[WHAT TO PRODUCE]:
According to the LogoSimilarity overview, which vector-based representation does the system use?

** Opening PROVIDED PASSAGE block **

LogoSimilarity

A tool for downloading, converting, and comparing company logos to identify visual similarities without using traditional ML clustering approaches.

Overview

This project provides a complete pipeline for identifying and grouping similar logos across different websites without relying on machine learning algorithms. The system combines vector-based representation (SVG), multi-dimensional feature comparison, and graph-based clustering to achieve high accuracy at scale. This approach enables effective logo clustering without relying on traditional ML algorithms like DBSCAN or k-means.

LogoSimilarity: Technologies & Dependencies

The LogoSimilarity tool leverages a diverse set of libraries and technologies to accomplish its tasks. Below is a comprehensive overview of all dependencies used in the codebase.

** Closing PROVIDED PASSAGE block **
** Opening SUPPLIED MATERIAL block **

bonded to C", "eV": {"r²SCAN": -2.25, "RPBE": -2.34, "PBEsol": -2.14}, "initial-state_part_in_r²SCAN_eV": 0.29, "final-state_part_in_r²SCAN_eV": -2.54}], "in_r²SCAN": {"bader_charge_without_and_with_the_hole_e": [-1.14, -0.74], "species'_gain_of_bader_electrons_with_the_hole": 0.84, "range_of_the_like_atoms'_initial-state_shifts_from_this_one_eV": [0.0, 0.1], "correction_for_the_hole's_images_already_included_eV": -0.01}}, {"line": "O 1s", "atom": "O4", "which_is": "O in C9H9O3Ru, bonded to C", "atoms_like_it_with_itself": 1, "bond_lengths_ang": {"C": [1.15]}, "height_over_the_clean_face's_outermost_heavy_atom_ang": 4.5, "doubt": "The hole draws much of an electron from the slab, although it lies over 4 Å above the surface. That state may be weak in a spectrum, whose main line would then lie higher.", "binding_energy_eV": {"r²SCAN": 532.75, "RPBE": 532.69, "PBEsol": 532.75}, "shifts": [{"from": "free Ru(dmbd)(CO)3's O bonded to C", "eV": {"r²SCAN": -0.63, "RPBE": -0.77, "PBEsol": -0.6}, "initial-state_part_in_r²SCAN_eV": 1.32, "final-state_part_in_r²SCAN_eV": -1.95}], "in_r²SCAN": {"bader_charge_without_and_with_the_hole_e": [-1.14, -0.71], "species'_gain_of_bader_electrons_with_the_hole": 0.84, "correction_for_the_hole's_images_already_included_eV": -0.04}}, {"line": "C 1s", "atom": "C5", "which_is": "C in C9H9O3Ru, bonded to 2 H and C, and to Pt of the surface", "atoms_like_it_with_itself": 1, "bond_lengths_ang": {"H": [1.09, 1.09], "C": [1.48], "surface Pt": [2.09]}, "height_over_the_clean_face's_outermost_heavy_atom_ang": 2.3, "binding_energy_eV": {"r²SCAN": 283.61, "RPBE": 283.65, "PBEsol": 283.7}, "shifts": [{"from": "free Ru(dmbd)(CO)3's C bonded to 2 H, C and Ru", "eV": {"r²SCAN": -0.43, "RPBE": -0.58, "PBEsol": -0.43}, "initial-state_part_in_r²SCAN_eV": 1.71, "final-state_part_in_r²SCAN_eV": -2.14}], "in_r²SCAN": {"bader_charge_without_and_with_the_hole_e": [-0.06, -1.05], "species'_gain_of_bader_electrons_with_the_hole": 0.87, "correction_for_the_hole's_images_already_included_eV": -0.01}}, {"line": "C 1s", "atom": "C6", "which_is": "C in C9H9O3Ru, bonded to 3 C and Ru", "atoms_like_it_with_itself": 2, "bond_lengths_ang": {"C": [1.43, 1.43, 1.49], "Ru": [2.34]}, "height_over_the_clean_face's_outermost_heavy_atom_ang": 3.4, "binding_energy_eV": {"r²SCAN": 284.32, "RPBE": 284.31, "PBEsol": 284.45}, "shifts": [{"from": "free Ru(dmbd)(CO)3's C bonded to 3 C and Ru", "eV": {"r²SCAN": -0.91, "RPBE": -1.05, "PBEsol": -0.85}, "initial-state_part_in_r²SCAN_eV": 1.55, "final-state_part_in_r²SCAN_eV": -2.46}], "in_r²SCAN": {"bader_charge_without_and_with_the_hole_e": [-0.11, -1.21], "species'_gain_of_bader_electrons_with_the_hole": 0.84, "correction_for_the_hole's_images_already_included_eV": -0.01}}, {"line": "C 1s", "atom": "C7", "which_is": "C in C9H9O3Ru, bonded to 2 H, C and Ru", "atoms_like_it_with_itself": 1, "bond_lengths_ang": {"H": [1.09, 1.09], "C": [1.44], "Ru": [2.2]}, "height_over_the_clean_face's_outermost_heavy_atom_ang": 3.3, "binding_energy_eV": {"r²SCAN": 283.31, "RPBE": 283.38, "PBEsol": 283.44}, "shifts": [{"from": "free Ru(dmbd)(CO)3's C bonded to 2 H, C and Ru", "eV": {"r²SCAN": -0.73, "RPBE": -0.85, "PBEsol": -0.68}, "initial-state_part_in_r²SCAN_eV": 1.49, "final-state_part_in_r²SCAN_eV": -2.22}], "in_r²SCAN": {"bader_charge_without_and_with_the_hole_e": [-0.14, -1.17], "species'_gain_of_bader_electrons_with_the_hole": 0.8, "correction_for_the_hole's_images_already_included_eV": -0.02}}, {"line": "C 1s", "atom": "C8", "which_is": "C in C9H9O3Ru, bonded to 2 H, C and Ru", "atoms_like_it_with_itself": 1, "bond_lengths_ang": {"H": [1.08, 1.09], "C": [1.43], "Ru": [2.18]}, "height_over_the_clean_face's_outermost_heavy_atom_ang": 4.3, "doubt": "The hole draws much of an electron from the slab, although it lies over 4 Å above the surface. That state may be weak in a spectrum, whose main line would then lie higher.", "binding_energy_eV": {"r²SCAN": 283.91, "RPBE": 283.97, "PBEsol": 284.03}, "shifts": [{"from": "free Ru(dmbd)(CO)3's C bonded to 2 H, C and Ru", "eV": {"r²SCAN": -0.13, "RPBE": -0.26, "PBEsol": -0.09}, "initial-state_part_in_r²SCAN_eV": 1.93, "final-state_part_in_r²SCAN_eV": -2.06}], "in_r²SCAN": {"bader_charge_without_and_with_the_hole_e": [-0.11, -1.17], "species'_gain_of_bader_electrons_with_the_hole": 0.84, "correction_for_the_hole's_images_already_included_eV": -0.04}}, {"line": "C 1s", "atom": "C9", "which_is": "C in C9H9O3Ru, bonded to O and Ru", "atoms_like_it_with_itself": 1, "bond_lengths_ang": {"O": [1.15], "Ru": [1.87]}, "height_over_the_clean_face's_outermost_heavy_atom_ang": 3.7, "binding_energy_eV": {"r²SCAN": 286.38, "RPBE": 286.19, "PBEsol": 286.38}, "shifts": [{"from": "free Ru(dmbd)(CO)3's C bonded to O and Ru", "eV": {"r²SCAN": -0.84, "RPBE": -0.96, "PBEsol": -0.78}, "initial-state_part_in_r²SCAN_eV": 1.48, "final-state_part_in_r²SCAN_eV": -2.32}], "in_r²SCAN": {"bader_charge_without_and_with_the_hole_e": [1.04, 0.4], "species'_gain_of_bader_electrons_with_the_hole": 0.9, "correction_for_the_hole's_images_already_included_eV": -0.01}}, {"line": "C 1s", "atom": "C10", "which_is": "C in C9H9O3Ru, bonded to 3 H and C", "atoms_like_it_with_itself": 1, "bond_lengths_ang": {"H": [1.09, 1.1, 1.1], "C": [1.49]}, "height_over_the_clean_face's_outermost_heavy_atom_ang": 3.1, "binding_energy_eV": {"r²SCAN": 284.02, "RPBE": 284.05, "PBEsol": 283.99}, "shifts": [{"from": "free Ru(dmbd)(CO)3's C bonded to 3 H and C", "eV": {"r²SCAN": -1.11, "RPBE": -1.24, "PBEsol": -1.08}, "initial-state_part_in_r²SCAN_eV": 1.11, "final-state_part_in_r²SCAN_eV": -2.22}], "in_r²SCAN": {"bader_charge_without_and_with_the_hole_e": [0.0, -1.13], "species'_gain_of_bader_electrons_with_the_hole": 0.62, "correction_for_the_hole's_images_already_included_eV": -0.03}}, {"line": "Pt 4f7/2", "atom": "Pt11", "which_is": "surface Pt bonded to 9 Pt, and to C of the species", "atoms_like_it_with_itself": 3, "bond_lengths_ang": {"Pt": "2.75 to 2.95", "species C": [1.97]}, "height_over_the_clean_face's_outermost_heavy_atom_ang": 0.2, "binding_energy_eV": {"r²SCAN": 71.61, "RPBE": 71.56, "PBEsol": 71.53}, "shifts": [{"from": "the substrate's own line", "eV": {"r²SCAN": 0.55, "RPBE": 0.49, "PBEsol": 0.47}, "initial-state_part_in_r²SCAN_eV": 0.16, "final-state_part_in_r²SCAN_eV": 0.39}], "in_r²SCAN": {"bader_charge_without_and_with_the_hole_e": [0.03, 0.08], "range_of_the_like_atoms'_initial-state_shifts_from_this_one_eV": [-0.11, 0.16], "correction_for_the_hole's_images_already_included_eV": 0.0}}, {"line": "Pt 4f7/2", "atom": "Pt12", "which_is": "surface Pt bonded to H and 9 Pt", "atoms_like_it_with_itself": 3, "bond_lengths_ang": {"H": [1.83], "Pt": "2.72 to 2.85"}, "height_over_the_clean_face's_outermost_heavy_atom_ang": 0.0, "binding_energy_eV": {"r²SCAN": 70.9, "RPBE": 70.87, "PBEsol": 70.86}, "shifts": [{"from": "the substrate's own line", "eV": {"r²SCAN": -0.16, "RPBE": -0.19, "PBEsol": -0.2}, "initial-state_part_in_r²SCAN_eV": -0.39, "final-state_part_in_r²SCAN_eV": 0.23}], "in_r²SCAN": {"bader_charge_without_and_with_the_hole_e": [-0.04, 0.03], "range_of_the_like_atoms'_initial-state_shifts_from_this_one_eV": [-0.03, 0.02], "correction_for_the_hole's_images_already_included_eV": 0.0}}, {"line": "Pt 4f7/2", "atom": "Pt13", "which_is": "surface Pt bonded to 9 Pt, and to Ru of the species", "atoms_like_it_with_itself": 1, "bond_lengths_ang": {"Pt": "2.69 to 2.88", "species Ru": [2.84]}, "height_over_the_clean_face's_outermost_heavy_atom_ang": 0.0, "binding_energy_eV": {"r²SCAN": 70.91, "RPBE": 70.88, "PBEsol": 70.88}, "shifts": [{"from": "the substrate's own line", "eV": {"r²SCAN": -0.15, "RPBE": -0.18, "PBEsol": -0.18}, "initial-state_part_in_r²SCAN_eV": -0.32, "final-state_part_in_r²SCAN_eV": 0.17}], "in_r²SCAN": {"bader_charge_without_and_with_the_hole_e": [-0.13, -0.06], "correction_for_the_hole's_images_already_included_eV": 0.0}}], "agreement_of_the_functionals": {"shifts_whose_sign_they_agree_on": 12, "shifts_whose_sign_they_disagree_on": 0, "other_shifts_within_0.1_eV_of_zero_in_one_or_more": 1, "their_mean_span": "0.15 eV, or 19% of the shifts' mean size"}, "clean_face's_top_atoms'_binding_energies_in_r²SCAN_eV": ["Pt bonded to 9 Pt, 0.0 Å deep: 70.72", "Pt bonded to 12 Pt, 2.3 Å deep: 71.01"], "structure": {"about": "In Å, with z along the outward normal. The atoms with lines are numbered, and the rest of the species and the slab's nearest atoms follow.", "cell_ang": [[11.102, 0.0, 0.0], [-5.551, 9.615, 0.0], [0.0, 0.0, 22.0]], "atoms": ["Ru1 0.00 0.00 0.00", "C2 -0.41 -2.05 -0.40", "O3 2.61 1.54 0.20", "O4 1.89 -1.22 2.00", "C5 -2.58 2.71 -0.21", "C6 -2.13 0.43 0.88", "C7 -0.33 2.02 0.82", "C8 -1.25 -0.27 1.77", "C9 1.20 -0.75 1.22", "C10 -3.47 -0.15 0.59", "Pt11 0.12 -1.89 -2.29", "Pt12 1.59 5.40 -2.48", "Pt13 -1.27 0.59 -2.47", "C -1.69 1.72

** Closing SUPPLIED MATERIAL block **

[EXERCISE ANSWER]:
SVG